▸ Activity
Would you return the full listing exactly, with nothing altered?

▸ Data shown
○ ○ ○ ○ ○
-4.619, 3.866], [-1.519, -10.747, 3.866], [0.0, -4.619, 3.866], [-4.557, -0.401, 4.196], [-3.038, -6.529, 4.196], [-1.519, -0.401, 4.196], [0.0, -6.529, 4.196], [-4.557, -7.522, 4.484], [-3.038, -1.394, 4.484], [-1.519, -7.522, 4.484], [0.0, -1.394, 4.484], [-4.56, -4.274, 5.063], [-3.036, -10.355, 5.04], [-1.522, -4.27, 5.066], [0.004, -10.381, 5.067], [-4.574, -7.956, 6.282], [-3.008, -1.881, 6.276], [-1.54, -7.972, 6.27], [0.006, -1.874, 6.285], [-3.028, -10.842, 6.78], [-4.572, -4.717, 6.818], [-1.536, -4.701, 6.822], [-6.057, -10.868, 6.824], [-4.528, -11.855, 7.125], [-1.518, -11.824, 7.16], [-0.021, -5.688, 7.238], [-3.051, -5.695, 7.244], [-0.026, -7.628, 7.386], [-3.055, -7.631, 7.392], [-4.541, -1.511, 7.388], [-1.492, -1.475, 7.429], [-3.079, -9.504, 8.133], [-0.041, -9.496, 8.144], [-4.531, -3.394, 8.16], [-1.489, -3.408, 8.218], [-1.523, -7.475, 8.815], [-3.024, -1.366, 8.81], [-4.624, -7.465, 8.86], [-0.01, -1.291, 8.883], [-1.584, -9.392, 9.482], [-4.638, -9.342, 9.522], [-5.979, -3.11, 9.528], [-2.949, -3.185, 9.558], [-4.742, -11.214, 9.759], [-1.671, -11.254, 9.892], [-1.403, -6.065, 9.948], [-3.231, -12.197, 9.935], [-5.98, -5.015, 10.059], [-4.472, -6.085, 10.056], [-2.94, -5.071, 10.049], [-0.154, -0.044, 10.397], [-3.087, -8.859, 10.734], [-4.435, -2.908, 10.751], [-1.36, -2.862, 10.907], [-0.24, -9.165, 10.92], [-1.319, -6.636, 11.712], [-3.284, -0.642, 11.685], [-4.345, -6.764, 11.776], [-1.756, -8.443, 12.315], [-4.428, -10.591, 12.355], [-4.032, -8.676, 12.513], [-1.544, -1.469, 12.506], [-0.701, -3.8, 12.511], [-4.134, -2.47, 12.536], [-0.31, -10.147, 12.692], [-2.686, -5.595, 12.829], [-2.657, -11.293, 12.806], [-5.136, -0.269, 12.768], [-5.812, -6.327, 12.907], [-4.742, -4.563, 14.174], [-2.312, -3.367, 14.243], [-5.94, -8.256, 14.425], [-5.909, -2.126, 14.33], [-1.001, -11.928, 14.546], [-3.459, -7.107, 14.56], [-2.218, -9.475, 14.567], [-4.625, -10.67, 14.589], [-3.414, -0.892, 14.602], [-1.111, -5.803, 14.858], [-5.263, -0.268, 16.289], [-2.851, -11.224, 16.374], [-0.375, -10.059, 16.366], [-4.135, -2.766, 16.212], [-1.629, -1.581, 16.234], [-5.218, -6.518, 16.308], [-3.053, -5.082, 16.242], [-0.385, -3.859, 16.215], [-4.124, -8.914, 16.402], [-1.68, -7.798, 16.404], [-1.037, -11.969, 18.03], [-4.68, -10.741, 18.21], [-2.251, -9.491, 18.279], [-5.913, -2.14, 18.048], [-3.473, -0.927, 18.021], [-1.065, -5.775, 17.908], [-4.706, -4.554, 18.044], [-2.272, -3.346, 17.998], [-5.908, -8.253, 18.257], [-3.49, -7.0, 18.142], [-5.326, -0.432, 19.882], [-2.815, -11.533, 19.885], [-0.456, -10.29, 19.897], [-4.082, -2.767, 19.902], [-1.662, -1.607, 19.898], [-5.352, -6.188, 19.87], [-2.855, -5.049, 19.891], [-0.497, -3.932, 19.896], [-4.074, -8.858, 19.866], [-1.632, -7.403, 19.846], [-1.048, -11.941, 21.785], [-4.681, -10.729, 21.588], [-2.256, -9.478, 21.488], [-5.929, -2.12, 21.726], [-3.486, -0.91, 21.711], [-1.05, -5.792, 21.792], [-4.703, -4.57, 21.786], [-2.28, -3.355, 21.832], [-5.905, -8.252, 21.464], [-3.478, -7.02, 21.552], [-5.231, -0.343, 23.513], [-2.943, -11.181, 23.43], [-0.378, -9.983, 23.379], [-4.16, -2.583, 23.528], [-1.746, -1.475, 23.524], [-5.283, -6.656, 23.397], [-2.961, -5.358, 23.43], [-0.356, -3.861, 23.491], [-4.045, -8.843, 23.42], [-1.637, -7.808, 23.397]]}, "structure_relaxed_in_r2scan": {"lattice_angstrom": [[-6.077, 0.0, 0.0], [0.0, -12.256, 0.0], [-3.034, -2.883, 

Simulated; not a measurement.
{"formula": "MgCdS2", "space_group": "P-4m2", "property": "effective masses", "method": {"name": "r²SCAN without spin–orbit coupling or phonons, as the bare bands' conductivity masses, averaged over each edge's carriers at 300 K", "program": "The DFT code and BoltzTraP2 26.3.1", "known_error": "In our tests against HSE06 with spin–orbit coupling, r²SCAN's mean masses were 8% off for the electrons of 12 semiconductors and 13% off for the holes of nine, which were mostly too light."}, "notes": ["A carrier's mass is the harmonic mean over directions.", "The distance to the next band is the least at one k-point, among the states within 0.1 eV of the edge.", "Spin–orbit coupling splits a degenerate valence top, and can make the holes' density-of-states mass lighter.", "The remaining notes are on the crystal's structure and ground state.", "The gap in r²SCAN is typically 20 to 30% too narrow, by our tests."], "structure": {"cell": {"a": 4.084, "c": 11.513}, "sites": [["Mg", "2g", 0, 0.5, 0.1194], ["Cd", "2g", 0, 0.5, 0.6309], ["S", "1a", 0, 0, 0], ["S", "1d", 0, 0, 0.5], ["S", "2f", 0.5, 0.5, 0.2376]], "relaxed_in": "r²SCAN", "starting_structure": "a calculated one from the Alexandria database"}, "values": {"electron_mass_mₑ": 0.25, "electron_masses_by_direction_mₑ": {"in the ab plane": 0.25, "along c": 0.27}, "electron_density_of_states_mass_mₑ": 0.24, "effective_density_of_conduction_states_at_300_K_per_cm3": 3e+18, "conduction_bottom_at": "Γ", "distance_to_the_next_conduction_band_eV": 1.44, "hole_mass_mₑ": 1.3, "hole_masses_by_direction_mₑ": {"in the ab plane": 0.98, "along c": 3.7}, "hole_density_of_states_mass_mₑ": 2.9, "effective_density_of_valence_states_at_300_K_per_cm3": 1.2e+20, "valence_top_at": "Γ", "distance_to_the_next_valence_band_eV": 0.0}, "ground_state": {"method": "r²SCAN", "program": "dft", "energy_above_hull_meV_per_atom": 19, "magnetic_order": "none"}, "notes_on_the_results": {"notes": ["Two bands meet at the valence top."]}, "run_times": {"this_property": ["r²SCAN single point with band energies, 3 runs (8 atoms, 50 k-points): from 12 s (bands at 40 k-points) to 23 s (bands at 115 k-points) on 4 vCPUs (AMD EPYC), summing to 52 s.", "r²SCAN single point with band energies, 3 runs (8 atoms, 50 k-points): from 13 s (bands at 249 k-points) to 17 s (bands at 320 k-points) on 16 vCPUs (AMD EPYC), summing to 44 s.", "BoltzTraP2, band interpolation and Boltzmann transport (8 atoms, 4 bands, 517 irreducible k-points): 16 s on 4 vCPUs (AMD EPYC).", "Together these used 16 vCPU-minutes."]}}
○ ○ ○ ○ ○
▸ Output for this task
-4.619, 3.866], [-1.519, -10.747, 3.866], [0.0, -4.619, 3.866], [-4.557, -0.401, 4.196], [-3.038, -6.529, 4.196], [-1.519, -0.401, 4.196], [0.0, -6.529, 4.196], [-4.557, -7.522, 4.484], [-3.038, -1.394, 4.484], [-1.519, -7.522, 4.484], [0.0, -1.394, 4.484], [-4.56, -4.274, 5.063], [-3.036, -10.355, 5.04], [-1.522, -4.27, 5.066], [0.004, -10.381, 5.067], [-4.574, -7.956, 6.282], [-3.008, -1.881, 6.276], [-1.54, -7.972, 6.27], [0.006, -1.874, 6.285], [-3.028, -10.842, 6.78], [-4.572, -4.717, 6.818], [-1.536, -4.701, 6.822], [-6.057, -10.868, 6.824], [-4.528, -11.855, 7.125], [-1.518, -11.824, 7.16], [-0.021, -5.688, 7.238], [-3.051, -5.695, 7.244], [-0.026, -7.628, 7.386], [-3.055, -7.631, 7.392], [-4.541, -1.511, 7.388], [-1.492, -1.475, 7.429], [-3.079, -9.504, 8.133], [-0.041, -9.496, 8.144], [-4.531, -3.394, 8.16], [-1.489, -3.408, 8.218], [-1.523, -7.475, 8.815], [-3.024, -1.366, 8.81], [-4.624, -7.465, 8.86], [-0.01, -1.291, 8.883], [-1.584, -9.392, 9.482], [-4.638, -9.342, 9.522], [-5.979, -3.11, 9.528], [-2.949, -3.185, 9.558], [-4.742, -11.214, 9.759], [-1.671, -11.254, 9.892], [-1.403, -6.065, 9.948], [-3.231, -12.197, 9.935], [-5.98, -5.015, 10.059], [-4.472, -6.085, 10.056], [-2.94, -5.071, 10.049], [-0.154, -0.044, 10.397], [-3.087, -8.859, 10.734], [-4.435, -2.908, 10.751], [-1.36, -2.862, 10.907], [-0.24, -9.165, 10.92], [-1.319, -6.636, 11.712], [-3.284, -0.642, 11.685], [-4.345, -6.764, 11.776], [-1.756, -8.443, 12.315], [-4.428, -10.591, 12.355], [-4.032, -8.676, 12.513], [-1.544, -1.469, 12.506], [-0.701, -3.8, 12.511], [-4.134, -2.47, 12.536], [-0.31, -10.147, 12.692], [-2.686, -5.595, 12.829], [-2.657, -11.293, 12.806], [-5.136, -0.269, 12.768], [-5.812, -6.327, 12.907], [-4.742, -4.563, 14.174], [-2.312, -3.367, 14.243], [-5.94, -8.256, 14.425], [-5.909, -2.126, 14.33], [-1.001, -11.928, 14.546], [-3.459, -7.107, 14.56], [-2.218, -9.475, 14.567], [-4.625, -10.67, 14.589], [-3.414, -0.892, 14.602], [-1.111, -5.803, 14.858], [-5.263, -0.268, 16.289], [-2.851, -11.224, 16.374], [-0.375, -10.059, 16.366], [-4.135, -2.766, 16.212], [-1.629, -1.581, 16.234], [-5.218, -6.518, 16.308], [-3.053, -5.082, 16.242], [-0.385, -3.859, 16.215], [-4.124, -8.914, 16.402], [-1.68, -7.798, 16.404], [-1.037, -11.969, 18.03], [-4.68, -10.741, 18.21], [-2.251, -9.491, 18.279], [-5.913, -2.14, 18.048], [-3.473, -0.927, 18.021], [-1.065, -5.775, 17.908], [-4.706, -4.554, 18.044], [-2.272, -3.346, 17.998], [-5.908, -8.253, 18.257], [-3.49, -7.0, 18.142], [-5.326, -0.432, 19.882], [-2.815, -11.533, 19.885], [-0.456, -10.29, 19.897], [-4.082, -2.767, 19.902], [-1.662, -1.607, 19.898], [-5.352, -6.188, 19.87], [-2.855, -5.049, 19.891], [-0.497, -3.932, 19.896], [-4.074, -8.858, 19.866], [-1.632, -7.403, 19.846], [-1.048, -11.941, 21.785], [-4.681, -10.729, 21.588], [-2.256, -9.478, 21.488], [-5.929, -2.12, 21.726], [-3.486, -0.91, 21.711], [-1.05, -5.792, 21.792], [-4.703, -4.57, 21.786], [-2.28, -3.355, 21.832], [-5.905, -8.252, 21.464], [-3.478, -7.02, 21.552], [-5.231, -0.343, 23.513], [-2.943, -11.181, 23.43], [-0.378, -9.983, 23.379], [-4.16, -2.583, 23.528], [-1.746, -1.475, 23.524], [-5.283, -6.656, 23.397], [-2.961, -5.358, 23.43], [-0.356, -3.861, 23.491], [-4.045, -8.843, 23.42], [-1.637, -7.808, 23.397]]}, "structure_relaxed_in_r2scan": {"lattice_angstrom": [[-6.077, 0.0, 0.0], [0.0, -12.256, 0.0], [-3.034, -2.883, 

Simulated; not a measurement.
{"formula": "MgCdS2", "space_group": "P-4m2", "property": "effective masses", "method": {"name": "r²SCAN without spin–orbit coupling or phonons, as the bare bands' conductivity masses, averaged over each edge's carriers at 300 K", "program": "The DFT code and BoltzTraP2 26.3.1", "known_error": "In our tests against HSE06 with spin–orbit coupling, r²SCAN's mean masses were 8% off for the electrons of 12 semiconductors and 13% off for the holes of nine, which were mostly too light."}, "notes": ["A carrier's mass is the harmonic mean over directions.", "The distance to the next band is the least at one k-point, among the states within 0.1 eV of the edge.", "Spin–orbit coupling splits a degenerate valence top, and can make the holes' density-of-states mass lighter.", "The remaining notes are on the crystal's structure and ground state.", "The gap in r²SCAN is typically 20 to 30% too narrow, by our tests."], "structure": {"cell": {"a": 4.084, "c": 11.513}, "sites": [["Mg", "2g", 0, 0.5, 0.1194], ["Cd", "2g", 0, 0.5, 0.6309], ["S", "1a", 0, 0, 0], ["S", "1d", 0, 0, 0.5], ["S", "2f", 0.5, 0.5, 0.2376]], "relaxed_in": "r²SCAN", "starting_structure": "a calculated one from the Alexandria database"}, "values": {"electron_mass_mₑ": 0.25, "electron_masses_by_direction_mₑ": {"in the ab plane": 0.25, "along c": 0.27}, "electron_density_of_states_mass_mₑ": 0.24, "effective_density_of_conduction_states_at_300_K_per_cm3": 3e+18, "conduction_bottom_at": "Γ", "distance_to_the_next_conduction_band_eV": 1.44, "hole_mass_mₑ": 1.3, "hole_masses_by_direction_mₑ": {"in the ab plane": 0.98, "along c": 3.7}, "hole_density_of_states_mass_mₑ": 2.9, "effective_density_of_valence_states_at_300_K_per_cm3": 1.2e+20, "valence_top_at": "Γ", "distance_to_the_next_valence_band_eV": 0.0}, "ground_state": {"method": "r²SCAN", "program": "dft", "energy_above_hull_meV_per_atom": 19, "magnetic_order": "none"}, "notes_on_the_results": {"notes": ["Two bands meet at the valence top."]}, "run_times": {"this_property": ["r²SCAN single point with band energies, 3 runs (8 atoms, 50 k-points): from 12 s (bands at 40 k-points) to 23 s (bands at 115 k-points) on 4 vCPUs (AMD EPYC), summing to 52 s.", "r²SCAN single point with band energies, 3 runs (8 atoms, 50 k-points): from 13 s (bands at 249 k-points) to 17 s (bands at 320 k-points) on 16 vCPUs (AMD EPYC), summing to 44 s.", "BoltzTraP2, band interpolation and Boltzmann transport (8 atoms, 4 bands, 517 irreducible k-points): 16 s on 4 vCPUs (AMD EPYC).", "Together these used 16 vCPU-minutes."]}}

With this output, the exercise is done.